Dealerships involved in this network occupied some of the most prestigious sites in France, including the Arc de Triomphe showroom in Paris. Hundreds of thousands of euros was paid for merchandise at leading jewellers for the easily transportable and expensive watches of Rolex and Patek Philippe.

The main destination for the luxury products was Beirut airport, where the head of intelligence was known contact of the group, according to the DEA. It also alleges that part of the money was used to procure weapons used by Hezbollah units in Syria.

Funds returned to the Colombians was funnelled through Lebanon-based Chams Exchange, a foreign exchange dealer active around the world.

The main movers in the money and luxury goods operations were Noureddine, an associate named Abbas Nasser and Mohamad Ali Chour, who was in 2016 at Abidjan airport in West Africa carrying $1.7 million said to be destined for Hezbollah’s local operation.

The nexus was ultimately run by a man called Mohammad Ammar from a prominent Lebanese family who was arrested in Florida in early 2016 while travelling from his home in Medellin, Colombia.

Matthew Levitt, an expert on Hezbollah's financial operations, has said the arrests in 2016 were among the most significant breakthroughs against its lucrative links to drugs and money laundering ever seen.

"This was no rogue operation but, rather, a function of Hezbollah’s “financial apparatus,” which “maintained direct ties” to both Hezbollah commercial and terrorist elements," he wrote in a report published by the Washington Institute of the US Treasury designation of Nourheddine, which preceded the arrests. "Within days of this designation, Noureddine was arrested in France along with several other accused Hezbollah operatives.
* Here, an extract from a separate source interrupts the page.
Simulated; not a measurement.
{"material": "amorphous Si₆₁Al₂₄Ca₁₅ oxynitride with 16% N", "family": "silicate glasses and oxynitrides", "design": {"base": "Si", "second": "Ca", "second_percent": 15, "third": "Al", "third_percent": 24, "fourth": null, "fourth_percent": 0, "nitrogen": 16}, "nominal_atomic_percent": {"Al": 9.22, "Ca": 5.77, "N": 9.85, "O": 51.72, "Si": 23.44}, "method": "One cell of this glass, which learned potentials quenched from the melt and DFT then relaxed. One cell's values scatter about the glass's. Springs kept the hot anions from pairing. So fast a quench leaves more disorder than a real glass has, and the composition may really crystallise or unmix. VASP then calculated the cells in r²SCAN+rVV10 at one k-point, without spin. A learned potential proposes how the ions follow a strain or a field, and directions in which it slides are pinned. That can leave one cell's modulus a fifth too high. The moduli are Voigt's averages, an upper bound. Neighbours are counted within 1.32 times the cation's usual distance to its three nearest anions, and their means are over the cations. The mean bond length averages each kind of bond's median. The formation energy is from the elements' crystals and molecules, with no correction. The electrons' responses are plain r²SCAN's. The spectrum is of independent electrons on a finer mesh, with the empty bands raised by HSE06's shift. Tauc's line is fitted where α is 30,000 to 200,000 per cm, and no gap is given where it ends well below the cells' lowest transitions. The index is at 633 nm, from ε∞ in a finite field, with that spectrum's dispersion.", "check_against_measurements": {"summary": "Against measurements on dense films and bulk glasses of oxides and oxynitrides, this method's mean error, and its root-mean-square error in a change, were: density 1% low and 5% (45 cases); Young's modulus 18% low and 21% (29 cases); index 1% high and 3% (34 cases); dielectric constant κ 3% low and 37% (76 cases); Tauc gap 13% low and 23% (31 cases, and 1 with no value). Over amorphous materials of all sorts, they were 1% high and 2% for 50 bond lengths, and 1% high and 13% for 53 coordination numbers. No formation energy or thermal conductivity was compared.", "properties": {"density": {"bar": "met", "least_change_taken_as_resolved": "12%"}, "Young's modulus": {"bar": "missed, with an error in a change of 21% (23% among films), against a bar of 11% and 64% for predicting no change", "least_change_taken_as_resolved": "26%"}, "refractive index": {"bar": "missed, with an error in a change of 4.1% among films, against a bar of 3.5% and 19% for predicting no change", "least_change_taken_as_resolved": "7%"}, "dielectric constant κ": {"bar": "missed, with an error in a change of 37% (45% among films), against a bar of 15% and 90% for predicting no change", "least_change_taken_as_resolved": "57%"}, "Tauc gap": {"bar": "missed, with an error in a change of 23%, against a bar of 9% and 39% for predicting no change", "least_change_taken_as_resolved": "26%"}, "mean bond length": {"bar": "missed, with an error in a change of 2.7% among films, against a bar of 2% and 22% for predicting no change", "least_change_taken_as_resolved": "4%"}, "mean coordination number": {"bar": "missed, with an error in a change of 13% (15% among films), against a bar of 10% and 69% for predicting no change", "least_change_taken_as_resolved": "17%"}}}, "atoms_in_the_cell": {"Al": 10, "Ca": 6, "N": 10, "O": 54, "Si": 24}, "density_g_per_cm3": 2.616, "youngs_modulus_gpa": 88.518, "mean_coordination": 4.25, "mean_bond_length_angstrom": 1.823, "formation_energy_ev_per_atom": -2.762, "static_dielectric_constant": 6.885, "refractive_index": 1.626, "tauc_gap_ev": 5.5, "bulk_modulus_gpa": 59.904, "shear_modulus_gpa": 35.302, "electronic_dielectric_constant": 2.602, "hse06_gap_between_levels_at_gamma_ev": 4.72, "failures": [], "structure_from_the_learned_potential": {"cubic_cell_side_angstrom": 11.197, "positions_angstrom": {"Al": [[4.568, 7.394, 5.302], [6.585, 5.449, 3.773], [3.208, 4.47, 10.667], [7.443, 2.222, 4.981], [9.005, 0.794, 7.077], [10.464, 2.915, 6.037], [9.526, 3.344, 8.994], [7.665, 7.814, 6.729], [11.039, 7.026, 4.134], [2.484, 0.444, 3.582]], "Ca": [[10.581, 1.505, 3.348], [4.611, 9.515, 7.819], [1.027, 9.902, 2.036], [6.059, 2.058, 8.318], [0.695, 2.007, 11.137], [7.475, 2.775, 1.144]], "N": [[6.331, 8.133, 5.495], [8.603, 11.152, 8.68], [3.347, 7.919, 6.539], [5.663, 3.048, 5.01], [10.374, 5.36, 3.527], [1.865, 1.098, 1.977], [0.556, 8.988, 6.181], [8.624, 8.562, 1.518], [10.621, 4.801, 9.155], [0.549, 6.884, 7.434]], "O": [[4.153, 7.668, 3.623], [0.24, 9.091, 8.933], [0.906, 10.949, 4.218], [4.12, 8.759, 1.208], [9.215, 2.496, 4.903], [7.882, 6.217, 7.353], [1.885, 8.484, 11.127], [3.141, 1.311, 4.898], [2.835, 2.281, 7.298], [5.882, 9.489, 3.056], [6.937, 8.954, 7.997], [9.661, 2.064, 10.23], [10.956, 4.835, 0.751], [6.253, 5.944, 9.345], [3.622, 4.548, 6.398], [0.789, 2.384, 5.43], [4.351, 7.493, 10.161], [9.895, 2.31, 7.581], [6.115, 4.22, 2.611], [3.687, 9.898, 9.981], [7.073, 7.074, 3.063], [1.968, 0.775, 9.933], [10.924, 7.075, 10.583], [8.589, 8.826, 10.089], [4.121, 0.951, 0.193], [2.697, 3.148, 0.49], [8.574, 5.663, 1.462], [7.107, 1.686, 10.328], [3.231, 10.123, 3.166], [1.512, 0.204, 6.704], [10.268, 4.704, 6.312], [6.025, 4.311, 7.277], [6.938, 1.842, 3.248], [9.283, 8.63, 7.526], [5.307, 5.711, 4.997], [6.552, 7.048, 0.467], [8.66, 11.089, 0.203], [8.333, 9.257, 4.082], [4.37, 2.238, 2.45], [1.788, 5.45, 10.447], [7.899, 3.929, 8.858], [1.343, 4.33, 7.455], [9.577, 7.002, 5.291], [7.429, 1.286, 6.471], [3.616, 3.991, 9.033], [9.975, 10.726, 2.483], [1.415, 6.856, 4.798], [4.652, 5.18, 0.136], [10.136, 11.173, 6.013], [7.916, 4.897, 4.758], [10.791, 9.551, 0.176], [10.785, 8.401, 3.117], [9.506, 3.176, 2.011], [4.512, 0.562, 8.689]], "Si": [[0.418, 8.507, 10.417], [0.089, 5.3, 7.65], [2.088, 1.586, 6.07], [8.307, 9.5, 8.649], [7.075, 5.156, 8.219], [4.325, 9.016, 2.797], [7.769, 7.081, 1.504], [8.475, 0.891, 10.119], [0.447, 10.615, 5.762], [5.133, 4.344, 5.909], [2.861, 3.843, 7.644], [5.45, 6.375, 10.662], [3.508, 0.389, 9.946], [5.593, 2.808, 3.336], [6.854, 8.59, 3.994], [9.13, 9.547, 0.239], [0.2, 5.514, 10.531], [10.953, 8.384, 7.534], [3.516, 8.634, 10.942], [9.434, 9.295, 2.895], [1.743, 7.638, 6.181], [3.251, 1.834, 1.288], [9.896, 4.742, 2.011], [9.412, 5.42, 4.959]]}}, "structure_relaxed_by_dft": {"cubic_cell_side_angstrom": 11.158, "positions_angstrom": {"Al": [[4.584, 7.352, 5.269], [6.561, 5.411, 3.727], [3.173, 4.494, 10.642], [7.427, 2.21, 4.96], [8.986, 0.792, 7.054], [10.454, 2.904, 6.044], [9.457, 3.333, 8.992], [7.731, 7.757, 6.639], [10.985, 7.0, 4.15], [2.488, 0.458, 3.559]], "Ca": [[10.583, 1.52, 3.34], [4.616, 9.398, 7.843], [1.023, 9.874, 2.039], [5.963, 2.042, 8.216], [0.639, 2.028, 11.114], [7.487, 2.677, 1.119]], "N": [[6.335, 8.067, 5.468], [8.622, 11.087, 8.651], [3.377, 7.858, 6.514], [5.626, 3.015, 4.978], [10.325, 5.34, 3.546], [1.831, 1.105, 1.965], [0.599, 8.946, 6.171], [8.606, 8.539, 1.529], [10.56, 4.787, 9.16], [0.578, 6.835, 7.422]], "O": [[4.178, 7.658, 3.59], [0.312, 9.05, 8.92], [0.924, 10.918, 4.213], [4.148, 8.771, 1.178], [9.206, 2.489, 4.903], [7.881, 6.178, 7.331], [1.855, 8.424, 0.017], [3.167, 1.302, 4.877], [2.919, 2.283, 7.264], [5.898, 9.486, 3.036], [6.95, 8.896, 7.926], [9.561, 2.06, 10.238], [10.948, 4.815, 0.784], [6.182, 5.937, 9.279], [3.577, 4.565, 6.363], [0.821, 2.38, 5.438], [4.348, 7.54, 10.087], [9.856, 2.307, 7.58], [6.104, 4.174, 2.567], [3.507, 9.883, 9.925], [7.059, 7.042, 3.04], [1.92, 0.898, 9.823], [10.838, 7.069, 10.589], [8.556, 8.774, 10.057], [4.063, 0.94, 0.15], [2.669, 3.158, 0.481], [8.559, 5.641, 1.448], [7.013, 1.655, 10.222], [3.236, 10.102, 3.146], [1.547, 0.202, 6.703], [10.227, 4.689, 6.313], [5.983, 4.308, 7.22], [6.929, 1.811, 3.234], [9.306, 8.586, 7.511], [5.266, 5.668, 4.924], [6.55, 7.046, 0.434], [8.543, 11.051, 0.214], [8.32, 9.227, 4.093], [4.352, 2.183, 2.418], [1.772, 5.492, 10.402], [7.833, 3.91, 8.836], [1.31, 4.247, 7.469], [9.487, 6.985, 5.301], [7.409, 1.286, 6.457], [3.609, 4.011, 9.015], [9.943, 10.711, 2.475], [1.409, 6.802, 4.786], [4.592, 5.24, 0.158], [10.126, 11.124, 6.016], [7.865, 4.852, 4.746], [10.739, 9.564, 0.174], [10.762, 8.381, 3.138], [9.483, 3.152, 2.014], [4.478, 0.502, 8.619]], "Si": [[0.406, 8.484, 10.417], [0.085, 5.266, 7.66], [2.129, 1.578, 6.062], [8.301, 9.442, 8.607], [7.028, 5.138, 8.177], [4.341, 9.013, 2.771], [7.757, 7.062, 1.487], [8.396, 0.87, 10.062], [0.476, 10.572, 5.758], [5.084, 4.323, 5.856], [2.857, 3.844, 7.625], [5.422, 6.394, 10.609], [3.436, 0.411, 9.857], [5.57, 2.769, 3.305], [6.841, 8.556, 3.98], [9.072, 9.526, 0.242], [0.181, 5.512, 10.518], [10.968, 8.343, 7.526], [3.472, 8.628, 10.908], [9.413, 9.275, 2.901], [1.773, 7.585, 6.159], [3.214, 1.828, 1.258], [9.867, 4.723, 2.027], [9.355, 5.385, 4.966]]}}, "run_times": ["melt and quench on the learned potential PET-MAD-S 1.6, 6 runs (99 to 104 atoms): 3,558 to 4,304 s each on 4 vCPUs (Intel Xeon).", "r²SCAN+rVV10 relaxation in VASP, 6 runs (99 to 104 atoms): 235 to 474 s each on 16 vCPUs (AMD EPYC, Intel Xeon).", "r²SCAN response to a field in VASP, 4 runs (99 to 104 atoms): 975 to 1,500 s each on 16 vCPUs (AMD EPYC).", "r²SCAN+rVV10 force constants in VASP, 4 runs (99 to 104 atoms): 370 to 482 s each on 16 vCPUs (Intel Xeon).", "r²SCAN+rVV10 elastic constants in VASP, 6 runs (99 to 104 atoms): 640 to 1,042 s each on 16 vCPUs (AMD EPYC, Intel Xeon).", "HSE06 levels in VASP, 4 runs (99 to 104 atoms): 138 to 177 s each on 16 vCPUs (AMD EPYC, Intel Xeon).", "r²SCAN optical spectrum in VASP, 4 runs (99 to 104 atoms): 387 to 557 s each on 16 vCPUs (Intel Xeon).", "r²SCAN response to a field in VASP (again, by damped steps, as the Born charges had missed their sum rule), 2 runs (99 to 102 atoms): 1,573 to 2,002 s each on 16 vCPUs (AMD EPYC)."]}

"The arrests, it would turn out, were part of long-planned and well-executed law enforcement operation—Operation Cedar—of which the Treasury designation was just one part.  Indeed, it was the extensive evidence of a Hezbollah transnational criminal enterprise, largely, but by no means only, operating out of Europe, that led to this massive international law enforcement operation targeting Hezbollah’s business affairs component activities in Europe."